I’ve been trying out Safari 5, most notably the Safari Reader feature. At this point I doubt I will be switching away from my preferred browser, Chrome, but Safari Reader does make it more than a bit tempting.

I find that Safari Reader works remarkably well for article reading, especially on sites such as Ars Technica where there is no way to request multi-page articles as single pages without paying for a subscription. Unlike Readability, which just renders the page you’re on, Safari Reader will actually detect the multiple pages of the article and display them all together at once.

Ken Fisher, Ars’s “Editor-in-Chief Imperator”, is not terribly pleased about that. Fisher, who wrote a previous article scolding people who use ad-blockers for taking ad revenue away from the site, sees this as part of a devious plan by Apple to move content away from the open web, which it cannot monetize, to apps on the iPad and iPhone, which it can.

There is something contradictory—some might say hypocritical—in Apple’s actions. At the same time someone in Cupertino is building a completely unblockable ad platform for the iPhone and the iPad, someone else is working on ad supression tools for that big open Web that Apple supposedly loves so much. At the same time that Apple is touting HTML 5 as the best way to make "emotional" advertising on both the Web and in the App Store, it’s calling Web advertising "annoying" and giving us tools to block it, but only when Apple isn’t getting a cut.
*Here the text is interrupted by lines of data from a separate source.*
1. polar orthorhombic (Pca21) ZrO2 with Lu on 12.5% of the cation sites and Nb on 12.5% of the cation sites, stress-free, one quasi-random Zr24Lu4Nb4O64 cell, uniform polarization reversal with the polar and spacer layers swapping roles: PBEsol (remark: not checked against measurements) energy of the polarization-reversed state with respect to the starting state, for a fixed dopant arrangement -3.2 meV per formula unit, switched charge density along c divided by two (Ps) 54.1 μC cm⁻²
2. 4H-SiC, substitutional Au on the Si site (Au(Si)), at a hexagonal (h) Si lattice site, total spin moment 1 μB in the -2 charge state and 0 μB in the -3 charge state: DD-r²SCAN + one-dimensional multiphonon theory with HSE06 coupling (remark: such values missed their lab check badly, and real capture can be far faster) direct multiphonon electron capture cross-section at 300 K, charge state -2 6.1e-20 cm²
3. wurtzite GaN:Ti with 12.5% cation-site substitution and 4.17% of cation sites vacant for charge compensation, 0 GPa, Ga40Ti6N48 quasirandom supercell, single configuration: PBEsol (remark: the same calculation in r2SCAN+rVV10 missed its lab check) electronic dielectric constant in the basal plane 6.14, high-frequency dielectric constant parallel to the c axis 6.32
4. GaN(0001), with OH on three in four of the top Ga atoms and H2O on the rest, after replacing 2.9 OH per nm² by Br, 1.05 nm² cell: r²SCAN+rVV10 (remark: a rebuilt layer, which a real surface needn't reach; the polar slab has an unscreened field; the starting surface has a lower form) ⟨q_Bader⟩ before modification, lifted surface Ga bonded to 1 added Br 1.74 e, final mean Bader charge on lifted surface Ga with 1 bonds to added Br 1.82 e
5. Mn-substituted polar orthorhombic Hf0.5Zr0.5O2 with Mn on 6.25% of cation sites and 3.12% of the O sites vacant to compensate it, stress-free, one Hf15Zr15Mn2O62 SQS, monodomain, 1 = long axis, 3 = polarization direction with fluorite as the nonpolar reference: r²SCAN+rVV10 (remark: not checked against measurements) piezoelectric coefficient d33 -1.6 pm/V, piezoelectric coefficient d31 -1.7 pm/V, piezoelectric coefficient d32 -2.9 pm/V, piezoelectric coefficient d15 -2.1 pm/V, piezoelectric coefficient d24 7.6 pm/V, effective piezoelectric coefficient d33,f of a clamped film along c -3.14 pm/V
6. gaseous trimethoxo(pentamethylcyclopentadienyl)titanium (Ti(C5Me5)(OMe)3), C atom (bonded to 3 C and Ti; one of 5 alike), free gas-phase molecule: RPBE ΔSCF on r²SCAN+rVV10 geometries C 1s CEBE (vs. vacuum, calibrated to one measured line) 289.50 eV, XPS chemical shift of C 1s vs. C bonded to 4 H in CH4(g) -1.34 eV
7. polar orthorhombic (Pca21) HfO2, (011) film at 0% biaxial strain, uniform polarization reversal with the polar and spacer layers swapping roles: r2SCAN (remark: the same calculation in r2SCAN+rVV10 missed its lab check; real films switch at far lower fields) ideal coercive field from the steepest point of the switching energy profile, forward 18.8 MV/cm, homogeneous-switching coercive field from the path's steepest slope, backward 19.0 MV/cm
8. the transition state of the gas-phase protolysis MoO2Cl2 + (CH3)3CNH2 → MoO2((CH3)3CNH)Cl + HCl, singlet path: ωB97X-D3(BJ) imag. freq. (abs. value) 589 cm^-1, Hirshfeld group charge Q of the atoms originating from the first reactant -0.16 e
9. initially clean rutile TiO2(110) with 0.9 adsorbed HF molecules per nm², reaction HF(g) → HF(surface, split or whole), surface unit cell of 1.15 nm²: RPBE//r²SCAN+rVV10 (remark: not checked against measurements; sensitive to the slab's thickness) mean reaction energy between zero coverage and this coverage -1.02 eV
10. Si–O bond cleavage in the silicon oxynitride cluster model Si(NH2)2(OH)-OSiH3 by F⁻ in aqueous solution, with 3 extra explicit water molecules and 1 M etchant, via an associative route: ωB97M-V/C-PCM//B3LYP-D4 (remark: this method missed its lab check; the change with temperature is unreliable) common logarithm of the transition-state theory (TST) rate per bond per second in 1 molar etchant at 80 °C 1.4
11. the first intermediate in the aqueous cleavage of the Si-O bond of Si(OH)3-OAl(OH)2(H2O) (a cluster model of a silicate of Al) by H3PO4, 3 further explicit waters, etchant at 1 mol/L, associative path; at this point: adduct: B3LYP-D4/C-PCM d(Si–O) for the bond to the leaving group 1.620 angstrom
12. gaseous MoO2(Me-amd)⁻, singlet, anion of: (N,N'-dimethylacetamidinato)dioxomolybdenum: ωB97X-D3(BJ) molybdenum–oxygen distance (centre to ligand) 1.736 angstrom, molybdenum–nitrogen distance (centre to ligand) 2.117 angstrom, N–Mo–N interatomic angle 63 deg, smallest N–Mo–O bond angle 107 deg, maximum N–Mo–O valence angle 121 deg, O–Mo–O interatomic angle 123 deg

And something tells me that an iAds blocker is not going to be approved for the App Store any time soon.

Although this feature is currently limited to Safari, Fisher notes, given the way that browsers tend to copy features from each other, he expects it to spread to other browsers with greater market shares sooner or later. And while it’s not so bad for single-page articles, since the advertising is already loaded before the user clicks the “Reader” button, it takes away the additional revenue that would have come from clicking through multiple pages.

It is really interesting to me to see this movement on the part of a browser-maker. As far as I know, this is the first official browser in quite some time (if not ever) to incorporate ad-blocking technology of any kind directly into the browser itself. There are plenty of ad-blocking plug-ins for other browsers, but the coders of the browsers themselves at least have plausible deniability. Now Apple is actively pushing the ability to dispense with advertising (at least in some ways) out to every user of Safari. Will other browsers be far behind?

In an interesting side note, it turns out there’s a reason that Safari Reader looks very similar to Arc90’s Readability—Apple actually used the Apache-licensed Readability source code in crafting its Safari Reader interface. It does remove some features from Readability, such as the ability to customize font, size, and margins, but it does add the ability to scoop all pages at once of a multi-page article.

Even though Apple used Arc90’s code in Readability, and mentioned it in their license documentation under Help –> Acknowledgements, they never directly told Arc90 about it. So while Arc90 initially praised the new Safari for adding a very similar feature to Readability, only later did they discover it actually used their own code.

Related: Apple’s Safari Reader–The Missing Link for Online Reading?

1 COMMENT

  1. As an attorney, I immediately wonder about this feature. I love Safari Reader but, good grief, how is it not creating and publishing an unlicensed derivative work? I guess one might argue that copyright subsists only the text of the actual article and not in the entire page, but that’s just silly. On the internet, presentation is enormously important and many people make many dollars designing that presentation, which includes text blocks, ads, comments, link lists, word clouds, etc. It seems elementary to me that, although copyright certainly subsists in the text of an article, it also subsists in the entire page on which that article is presented.

    Of course, Apple’s argument may be that it is merely providing the code through which an end-user may choose to create an unlicensed derivative work. I can only say I well remember how a similar argument fared for Napster. In my view, Safari Reader may wind up creating an enormous legal headache for Apple. I cannot imagine these issues won’t be threshed out in federal court. It strikes me as a fit subject of class litigation.